Performance Compensation
| Component (Directors) | 2024 Detail |
|---|---|
| Equity grants (RSUs/PSUs/options) | None reported for Schmitt; several other directors (new in 2024) received option awards, but not Schmitt. |
| Performance metrics tied to director pay | None disclosed (director compensation is fixed retainer/meeting fees; no performance metrics). |
Other Directorships & Interlocks
- Public company directorships (current/past 5 years): None.
- Compensation committee interlocks: None disclosed; no executive officer of HBIA/Bank served on another company’s board or compensation committee that employed any HBIA director.
Expertise & Qualifications
- CPA; Accounting degree (UNI) and MBA (University of Iowa).
- Designated “Audit Committee Financial Expert” and Audit Chair.
- Significant leadership in audit/accounting (RSM) and as operating president (electrical distributor), plus local market connectivity in Cedar Rapids/Marion expansion areas.
Equity Ownership
| Holder | Total Beneficial Ownership (shares) | % of Class | Notes |
|---|---|---|---|
| James C. Schmitt | 5,090 | 0.06% | Includes currently exercisable options. |
Options detail (exercisable vs. unexercisable):
- Stock options: 1,935 options granted 5/14/2019 at $62.00, expiring 5/14/2029; identified as “currently exercisable” in beneficial ownership footnote.
- Unvested/Unexercisable: Not indicated for Schmitt (2019 grant is currently exercisable).
Alignment policies and practices:
- Stock ownership guidelines: The Company has not adopted a share ownership or retention policy for directors or executive officers.
- Hedging/pledging: The Company “has not adopted any practice or policies” restricting hedging/derivative transactions by insiders (hedging policy not adopted); insider trading policy exists and is being filed as an exhibit to the 10-K.
Governance Assessment
Key positives
- Audit oversight strength: Schmitt chairs an independent Audit Committee with 9 meetings in 2024 and is designated an audit financial expert; Audit Committee report affirms review of FY2024 audit, PCAOB communications, and auditor independence, and recommends inclusion of audited statements in the 10-K.
- Independence and attendance: Schmitt is independent; Board reports ≥75% attendance across Board/committees and full annual-meeting attendance.
- Shareholder support: Say‑on‑Pay received 98% support at the 2024 Annual Meeting, a constructive signal on compensation governance and engagement.

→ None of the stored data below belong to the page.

{"formula": "LaH2F", "sg": "P6/mmm, no. 191", "xc": "GGA-PBEsol", "unit-cell parameter a [Å]": 4.143, "lattice parameter c [Å]": 4.614, "D_calc [g/cc]": 3.871, "average nearest-neighbor distance [Å]": 2.350, "minimum first-shell distance around F [Å]": 2.307, "longest center-to-vertex distance in the F coordination polyhedron [Å]": 2.307}
{"formula": "CdCo2O3", "sg": "C2/m, no. 12", "case": "(001) in-plane biaxial strain of -1%", "xc": "GGA-PBE", "unit-cell parameter a [Å]": 5.490, "cell parameter along the b axis [Å]": 3.104, "lattice parameter c [Å]": 7.488, "D_calc [g/cc]": 7.245, "average nearest-neighbor distance [Å]": 2.115, "minimum first-shell distance around Cd [Å]": 2.363}
{"formula": "Ga4PAs3", "sg": "Cm, no. 8", "xc": "GGA-PBE", "unit-cell parameter a [Å]": 13.33, "cell parameter along the b axis [Å]": 4.023, "lattice parameter c [Å]": 6.960, "D_calc [g/cc]": 4.831, "average nearest-neighbor distance [Å]": 2.437, "angle β between the conventional lattice vectors a and c [deg]": 100.1}
{"formula": "HfZr2O6", "sg": "C2, no. 5", "xc": "GGA-PBEsol", "unit-cell parameter a [Å]": 10.66, "cell parameter along the b axis [Å]": 6.189, "lattice parameter c [Å]": 6.773, "D_calc [g/cc]": 3.395, "average nearest-neighbor distance [Å]": 1.945, "angle β between the conventional lattice vectors a and c [deg]": 90.00}
{"formula": "NbV2Si6", "sg": "C222", "case": "at 4 GPa", "xc": "GGA-PBEsol", "unit-cell parameter a [Å]": 4.614, "cell parameter along the b axis [Å]": 7.927, "lattice parameter c [Å]": 6.374, "D_calc [g/cc]": 5.175, "average nearest-neighbor distance [Å]": 2.477, "minimum first-shell distance around V [Å]": 2.475}
{"formula": "Cu3Al5", "sg": "Pmm2, no. 25", "xc": "GGA-PBE", "unit-cell parameter a [Å]": 3.793, "cell parameter along the b axis [Å]": 5.603, "lattice parameter c [Å]": 5.435, "D_calc [g/cc]": 4.680, "average nearest-neighbor distance [Å]": 2.638, "minimum first-shell distance around Cu [Å]": 2.620}
{"formula": "Si6C5Ge", "sg": "Cm", "case": "+1.2% biaxial strain in the (001) plane", "xc": "GGA-PBE", "unit-cell parameter a [Å]": 14.40, "cell parameter along the b axis [Å]": 3.210, "lattice parameter c [Å]": 6.506, "D_calc [g/cc]": 3.418, "average nearest-neighbor distance [Å]": 1.951, "minimum first-shell distance around Ge [Å]": 2.245}
{"formula": "Cr2Ti4O11", "sg": "C2/m, no. 12", "xc": "PBE+U", "unit-cell parameter a [Å]": 15.05, "cell parameter along the b axis [Å]": 3.478, "lattice parameter c [Å]": 10.20, "angle β between the conventional lattice vectors a and c [deg]": 130.1}
{"formula": "HfTaAl3C4", "sg": "P-6m2", "xc": "GGA-PBEsol", "unit-cell parameter a [Å]": 3.292, "lattice parameter c [Å]": 21.68, "D_calc [g/cc]": 7.973, "average nearest-neighbor distance [Å]": 2.068, "minimum first-shell distance around Ta [Å]": 2.224, "longest center-to-vertex distance in the Ta coordination polyhedron [Å]": 2.404}
{"formula": "ZrO2", "sg": "Pca21", "case": "-1% biaxial strain in the (100) plane", "xc": "GGA-PBEsol", "unit-cell parameter a [Å]": 5.297, "cell parameter along the b axis [Å]": 5.004, "lattice parameter c [Å]": 5.023, "D_calc [g/cc]": 6.148, "average nearest-neighbor distance [Å]": 2.059, "minimum first-shell distance around O [Å]": 2.028, "experiment": "ZrO2 (Pca21): a = 5.26, b = 5.068, c = 5.077 Å (diffraction, on the paper's own axes); unstrained ZrO2 (phase not stated): density 6.1 g/cm³ (ceramic, approximate value)"}
{"formula": "Mg3Cd2O5", "sg": "Immm, no. 71", "xc": "GGA-PBEsol", "unit-cell parameter a [Å]": 3.088, "cell parameter along the b axis [Å]": 4.437, "lattice parameter c [Å]": 15.86, "D_calc [g/cc]": 5.772, "average nearest-neighbor distance [Å]": 2.139, "minimum first-shell distance around Cd [Å]": 2.226}
{"formula": "Ga2TeSe", "sg": "P3m1", "case": "P3m1 order with 0% unlike pairs", "xc": "PBE+D3(BJ)", "unit-cell parameter a [Å]": 3.937, "lattice parameter c [Å]": 16.16, "D_calc [g/cc]": 5.299, "average nearest-neighbor distance [Å]": 2.517}
{"formula": "MnCoC2O6", "sg": "R-3", "case": "-0.75% biaxial strain in the (0001) plane", "xc": "GGA-PBE", "unit-cell parameter a [Å]": 4.709, "lattice parameter c [Å]": 15.51, "D_calc [g/cc]": 3.911, "average nearest-neighbor distance [Å]": 1.470, "minimum first-shell distance around O [Å]": 1.299, "longest center-to-vertex distance in the O coordination polyhedron [Å]": 1.299}
{"formula": "IrRhCo2", "sg": "P2/m", "xc": "GGA-PBEsol", "unit-cell parameter a [Å]": 2.592, "cell parameter along the b axis [Å]": 4.249, "lattice parameter c [Å]": 4.626, "D_calc [g/cc]": 13.47, "average nearest-neighbor distance [Å]": 2.453, "angle β between the conventional lattice vectors a and c [deg]": 91.84}
{"formula": "Zr9V4Co", "sg": "P63/mmc", "xc": "GGA-PBE", "unit-cell parameter a [Å]": 8.847, "lattice parameter c [Å]": 8.045}
{"formula": "Zr3HfO8", "sg": "Amm2, no. 38", "case": "(001) in-plane biaxial strain of +0.75%", "xc": "GGA-PBEsol", "unit-cell parameter a [Å]": 3.606, "cell parameter along the b axis [Å]": 7.211, "lattice parameter c [Å]": 10.30, "D_calc [g/cc]": 7.196, "average nearest-neighbor distance [Å]": 2.078, "minimum first-shell distance around O [Å]": 2.068}
{"formula": "PdNiGe2", "sg": "P21/m", "case": "-3% biaxial strain in the (001) plane", "xc": "DFT-LDA", "unit-cell parameter a [Å]": 5.342, "cell parameter along the b axis [Å]": 3.363, "lattice parameter c [Å]": 6.178, "D_calc [g/cc]": 9.288, "average nearest-neighbor distance [Å]": 2.355, "minimum first-shell distance around Ni [Å]": 2.299}
{"formula": "In4YSc3N8", "sg": "P3m1, no. 156", "case": "(11-20) in-plane biaxial strain of -1%", "xc": "r²SCAN", "unit-cell parameter a [Å]": 3.587, "lattice parameter c [Å]": 21.69, "D_calc [g/cc]": 5.406, "average nearest-neighbor distance [Å]": 2.133, "minimum first-shell distance around Y [Å]": 2.184, "longest center-to-vertex distance in the Y coordination polyhedron [Å]": 2.318}
{"formula": "CuBiAsCl", "sg": "R3m", "case": "at 1 GPa", "xc": "PBE+D3(BJ)", "unit-cell parameter a [Å]": 3.862, "lattice parameter c [Å]": 24.09, "D_calc [g/cc]": 6.130, "average nearest-neighbor distance [Å]": 2.437, "minimum first-shell distance around As [Å]": 2.334, "longest center-to-vertex distance in the As coordination polyhedron [Å]": 2.334}
{"formula": "Ba2ZrTiO6", "sg": "P4/mmm, no. 123", "case": "uniaxial strain ε = -1.2% along [110]", "xc": "GGA-PBE", "unit-cell parameter a [Å]": 4.129, "lattice parameter c [Å]": 8.247, "D_calc [g/cc]": 6.021, "average nearest-neighbor distance [Å]": 2.193, "minimum first-shell distance around O [Å]": 1.965, "longest center-to-vertex distance in the O coordination polyhedron [Å]": 2.159}
{"formula": "TaNbN2", "sg": "P2/m, no. 10", "case": "pressurized to 6 GPa", "xc": "DFT-LDA", "unit-cell parameter a [Å]": 5.320, "cell parameter along the b axis [Å]": 3.066, "lattice parameter c [Å]": 7.503, "D_calc [g/cc]": 12.29, "average nearest-neighbor distance [Å]": 2.142, "minimum first-shell distance around Nb [Å]": 2.169}
{"formula": "Sr2MgMoO6", "sg": "I4/m, no. 87", "xc": "GGA-PBEsol", "unit-cell parameter a [Å]": 5.532, "lattice parameter c [Å]": 7.948, "D_calc [g/cc]": 5.345, "average nearest-neighbor distance [Å]": 2.059, "minimum first-shell distance around Mo [Å]": 1.911, "longest center-to-vertex distance in the Mo coordination polyhedron [Å]": 1.917, "experiment": "a = 5.571, c = 7.923 Å (298 K, neutron powder diffraction)"}
{"formula": "Fe3Co3Si2", "sg": "R3m, no. 160", "case": "(0001) in-plane biaxial strain of +0.5%", "xc": "DFT-LDA", "unit-cell parameter a [Å]": 3.899, "lattice parameter c [Å]": 18.96, "D_calc [g/cc]": 7.993, "average nearest-neighbor distance [Å]": 2.366, "minimum first-shell distance around Co [Å]": 2.356, "longest center-to-vertex distance in the Co coordination polyhedron [Å]": 2.399}
{"formula": "GaAl2As2Sb", "sg": "P3m1, no. 156", "xc": "GGA-PBEsol", "unit-cell parameter a [Å]": 4.129, "lattice parameter c [Å]": 10.12, "D_calc [g/cc]": 4.392, "average nearest-neighbor distance [Å]": 2.492}
{"formula": "ScCrBC", "sg": "Pmmn", "xc": "GGA-PBE", "unit-cell parameter a [Å]": 3.277, "cell parameter along the b axis [Å]": 9.367, "lattice parameter c [Å]": 5.680}
{"formula": "Hf2ZrNbO8", "sg": "Amm2, no. 38", "case": "uniaxial strain ε = +0.75% along [100]", "xc": "GGA-PBEsol", "unit-cell parameter a [Å]": 3.587, "cell parameter along the b axis [Å]": 7.093, "lattice parameter c [Å]": 10.20, "D_calc [g/cc]": 8.565, "average nearest-neighbor distance [Å]": 2.059, "minimum first-shell distance around Zr [Å]": 2.078}
{"formula": "Mo2As2O", "sg": "R-3m, no. 166", "xc": "r²SCAN", "unit-cell parameter a [Å]": 4.247, "lattice parameter c [Å]": 19.19, "D_calc [g/cc]": 5.946, "average nearest-neighbor distance [Å]": 2.115, "minimum first-shell distance around O [Å]": 1.890, "longest center-to-vertex distance in the O coordination polyhedron [Å]": 1.890}
{"formula": "TiGe2O6", "sg": "C2, no. 5", "xc": "GGA-PBEsol", "unit-cell parameter a [Å]": 9.505, "cell parameter along the b axis [Å]": 4.976, "lattice parameter c [Å]": 5.767, "D_calc [g/cc]": 3.522, "average nearest-neighbor distance [Å]": 1.753, "angle β between the conventional lattice vectors a and c [deg]": 91.48}
{"formula": "Cu12As4S13", "sg": "I-43m", "xc": "GGA-PBEsol", "unit-cell parameter a [Å]": 10.05, "D_calc [g/cc]": 4.841, "average nearest-neighbor distance [Å]": 2.228, "minimum first-shell distance around Cu [Å]": 2.204, "longest center-to-vertex distance in the Cu coordination polyhedron [Å]": 2.261, "experiment": "a = 10.19 Å (tetrahedrite, 298 K, X-ray diffraction), density 4.642 g/cm³ (tetrahedrite, 298 K, X-ray diffraction)"}
{"formula": "Lu6AuCd", "sg": "Pm-3, no. 200", "case": "pressurized to 4 GPa", "xc": "GGA-PBE", "unit-cell parameter a [Å]": 5.788, "D_calc [g/cc]": 11.64, "average nearest-neighbor distance [Å]": 2.963, "minimum first-shell distance around Lu [Å]": 2.872, "longest center-to-vertex distance in the Lu coordination polyhedron [Å]": 3.544, "volume change [%]": -6.267}
{"formula": "ScNbO4", "sg": "P-4m2, no. 115", "case": "pressurized to 4 GPa", "xc": "GGA-PBEsol", "unit-cell parameter a [Å]": 3.464, "lattice parameter c [Å]": 5.103, "D_calc [g/cc]": 5.473, "average nearest-neighbor distance [Å]": 2.002, "average Sc-site bond length (4 nearest neighbors) [Å]": 2.037}
{"formula": "GaAlN2", "sg": "Cm, no. 8", "case": "(001) in-plane biaxial strain of +2%", "xc": "GGA-PBE", "unit-cell parameter a [Å]": 11.88, "cell parameter along the b axis [Å]": 3.237, "lattice parameter c [Å]": 7.429, "D_calc [g/cc]": 4.510, "average nearest-neighbor distance [Å]": 1.937, "minimum first-shell distance around Ga [Å]": 1.961}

remark: its lab check passed, but had no case like this; the substrate's O line converged slowly; the product may have lower forms; a little less sure, as it converged slowly
core-level O 1s binding-energy shift (relative to the substrate's own line): -0.18 eV

## Al2O3/GaN(0001), O atom (bonded to 2 Al at 1.81 to 1.90 Å and 1 Ga at 1.87 Å; 2.7 Å from the defect's centre; 0.8 Å into the amorphous Al2O3 from the interface at the Ga face (0001) of GaN) at an O vacancy (charge 0; 0.8 Å into the amorphous Al2O3 from the interface at the Ga face (0001) of GaN) in a stack
r2SCAN ΔSCF on HSE06 geometries results
remark: atoms' shifts narrowly missed their lab check; one small model of the interface; the glass has partly ordered
core-level O 1s binding-energy shift (relative to the mean line inside the amorphous Al2O3 without the defect): -0.86 eV

## (001)-oriented monoclinic ZrO2 on amorphous SiO2, O atom (bonded to 1 Si at 1.62 Å and 2 Zr at 2.20 to 2.28 Å; at the interface) in a stack
PBEsol ΔSCF on HSE06 geometries results
remark: atoms' shifts narrowly missed their lab check; one small model of the interface
core-level O 1s binding-energy shift (relative to the mean line inside the monoclinic ZrO2): 0.76 eV
initial-state part of the O 1s shift (relative to the mean line inside the monoclinic ZrO2): -0.05 eV
final-state (screening) part of the O 1s shift (relative to the mean line inside the monoclinic ZrO2): 0.81 eV

## amorphous In-Ga-Zn oxide (In:Ga:Zn = 1:3:6), O atom (neighbours Ga at 1.87 Å (which has 4 O), Ga at 1.91 Å (4 O), Ga at 1.91 Å (4 O)), defect-free, quenched sample 3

Potential concerns and red flags
- No director ownership guidelines: Lack of mandatory ownership/retention requirements may weaken long‑term alignment.
- No anti‑hedging policy: The proxy states no adopted hedging policies for insiders—commonly viewed as a governance red flag at public companies.
- No Lead Independent Director at Company: The Company Board has no designated lead independent director; meetings are de facto chaired by the CEO at the Company level.
- Single‑trigger equity acceleration on change in control: Unvested awards vest upon a change in control (and upon death/disability), which is generally less shareholder‑friendly than double‑trigger structures.
- Compensation committee composition includes one non‑independent director (Hodge), although Schmitt himself is independent; continues to warrant monitoring.
Contextual notes
- Director compensation for Schmitt is all cash in 2024 ($42,815), with no new equity, limiting additional alignment but also limiting dilution.
- Audit fees rose to $635,321 in 2024 from $364,868 in 2023; Audit Committee pre‑approves all auditor services. This places emphasis on rigorous oversight of scope, fees, and internal control work.